Two weeks in, my FCPS colleagues’ reactions have been positive. Despite expected challenges, most even say it’s going great. A middle school math teacher said she’s only had two students unable to log in to synchronous meetings, but none haven’t been able to work in Schoology.

A middle school English teacher said students have been much more engaged than in the spring. A first-grade teacher said he’s focused on making connections with the kids.

As a high school teacher, I’ve had a very positive experience with older students who are easily adapting to the virtual environment. In fact, several teachers I’ve talked with who teach AP and [International Baccalaureate] classes feel that this might even be a better option as the combination of synchronous and asynchronous learning allows more time for processing complex topics and assignments.

My AP and IB students have reported a reduction in stress as they are able to manage their own time. If distance learning could become an option for even some of our students in the future, creative solutions to everything from overcrowding to true countywide access to the IB Program or AP courses, which are only available at certain schools, could be explored.

Certainly, distance learning isn’t ideal for younger students or appropriate for all students. But I feel it’s a mistake to ignore those for whom it’s going well. Regarding the system outage last week, I taught almost a hundred students that day with no problem whatsoever. While my youngest son and I had no issues, my older son did, but he got in before his first class ended. It’s just not a disaster story. Give it a chance, FNP.

Joanna Nicklas


(6) comments


I think the general consensus is that none of this is ideal, but neither is life. We will make due because that is what we always have done.

I would rather make due than have to bury educators, staff, students or parents.

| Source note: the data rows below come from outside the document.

Simulation summary

Crystal & Space group & Functional & Remark & Static dielectric constant ε$_0$ \\
\hline
BaPbO3 & R-3 & GGA-PBEsol & - & 15.4 \\
rhombohedral Cs2K2Sb2Zn & R-3m, No. 166 & GGA-PBEsol & doubtful & 8.9 \\
Sr$_4$TeSe$_3$ & R$\bar{3}$m, rhombohedral & r²SCAN & - & 10.6 \\
CsH$_2$As & C2, monoclinic & r²SCAN & - & 9.0 \\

Not all communities, schools, teachers, or families have the resources generally available in Urbana. I'm glad many parts of the Urbana community do, but we can't pretend the experience there is typical.

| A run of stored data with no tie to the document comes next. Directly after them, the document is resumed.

First-principles data

Q: What does DFT (r2SCAN) give for KNa<sub>2</sub>P<sub>3</sub>O<sub>6</sub>N<sub>3</sub>H<sub>3</sub>·2H<sub>2</sub>O (#2)?
A: The elastic stiffness constant C<sub>24</sub> is -5.1 GPa, the elastic stiffness constant C<sub>25</sub> is -3.1 GPa, the elastic stiffness constant C<sub>26</sub> is -3.5 GPa, the elastic stiffness constant C<sub>34</sub> is 5.6 GPa, the elastic stiffness constant C<sub>35</sub> is -4.9 GPa and the elastic stiffness constant C<sub>36</sub> is -2.4 GPa.

Q: What does r2SCAN+rVV10 give for ordered Ba<sub>2.5</sub>Sr<sub>0.5</sub>Sb<sub>2</sub> (#12)?
A: The elastic stiffness constant C<sub>44</sub> is 10.1 GPa, the elastic stiffness constant C<sub>55</sub> is 9.5 GPa, the elastic stiffness constant C<sub>66</sub> is 16.1 GPa, the elastic stiffness constant C<sub>15</sub> is 1.8 GPa, the elastic stiffness constant C<sub>25</sub> is -0.8 GPa and the elastic stiffness constant C<sub>35</sub> is 1.1 GPa.

Q: What does DFT (r2SCAN) give for La3Pt4Ga7 (C2/m)?
A: The elastic stiffness constant C<sub>11</sub> is 142 GPa, the elastic stiffness constant C<sub>12</sub> is 74.3 GPa, the elastic stiffness constant C<sub>13</sub> is 70.1 GPa, the elastic stiffness constant C<sub>22</sub> is 163 GPa, the elastic stiffness constant C<sub>23</sub> is 94.8 GPa and the elastic stiffness constant C<sub>33</sub> is 142 GPa.

Task: estimate the r2SCAN+rVV10 result for SbAs<sub>3</sub>Se<sub>6</sub> (#11).
Answer: elastic stiffness constant C<sub>44</sub> 4.8 GPa, elastic stiffness constant C<sub>55</sub> 10.1 GPa, elastic stiffness constant C<sub>66</sub> 28.7 GPa, elastic stiffness constant C<sub>15</sub> 6.1 GPa, elastic stiffness constant C<sub>25</sub> 4.7 GPa and elastic stiffness constant C<sub>35</sub> -4.7 GPa

Task: estimate the r2SCAN+rVV10 result for CaMo<sub>6</sub>Te<sub>6</sub> (#174).
Answer: elastic stiffness constant C<sub>11</sub> 57.4 GPa, elastic stiffness constant C<sub>12</sub> 26.8 GPa, elastic stiffness constant C<sub>13</sub> 24.6 GPa, elastic stiffness constant C<sub>33</sub> 219 GPa and elastic stiffness constant C<sub>44</sub> 27.2 GPa

Task: estimate the DFT (r2SCAN) result for SrPtGa<sub>3</sub> (#63).
Answer: elastic stiffness constant C<sub>11</sub> 124 GPa, elastic stiffness constant C<sub>12</sub> 60.3 GPa, elastic stiffness constant C<sub>13</sub> 60.2 GPa, elastic stiffness constant C<sub>22</sub> 142 GPa, elastic stiffness constant C<sub>23</sub> 51.0 GPa and elastic stiffness constant C<sub>33</sub> 111 GPa

Task: estimate the r2SCAN+rVV10 result for C4H5N2SCl (Cmcm) (remark: elastically unstable).
Answer: elastic stiffness constant C<sub>44</sub> 3.1 GPa, elastic stiffness constant C<sub>55</sub> -0.7 GPa and elastic stiffness constant C<sub>66</sub> 4.0 GPa

Q: What does r2SCAN+rVV10 give for C<sub>18</sub>H<sub>12</sub>N<sub>2</sub>O<sub>4</sub>Zn (#2)?
A: The elastic stiffness constant C<sub>24</sub> is -3.0 GPa, the elastic stiffness constant C<sub>25</sub> is -2.5 GPa, the elastic stiffness constant C<sub>26</sub> is 14.0 GPa, the elastic stiffness constant C<sub>34</sub> is 0.4 GPa, the elastic stiffness constant C<sub>35</sub> is -23.6 GPa and the elastic stiffness constant C<sub>36</sub> is 0.1 GPa.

I figured we would probably have to play a bit of whack-a-mole to target resources to the under-served or technologically challenged. That should be where are biggest efforts are put. It will be a never ending challenge, but worth every effort.


I completely agree with this. My child is taking 3 APs and calculus 3. Her classes seem interesting, the kids are engaged, and this is a great transition for the independence they will need in college. Of course they miss the fun aspects of school and extra curriculars, but the academic needs are being well met and with only some small tech glitches that the students and teachers have worked around well.


I was just on the phone hearing how glitchy the transition to Freshman year in college can be if you don't know the processes and have no classmates you know to ask how to do this or that. Parents are observing college underway and emailing college teachers. Fun times.


Calculus 3 and three APs. Wow, that is not typical. Good to know that many are adjusting well. I'll take any good news.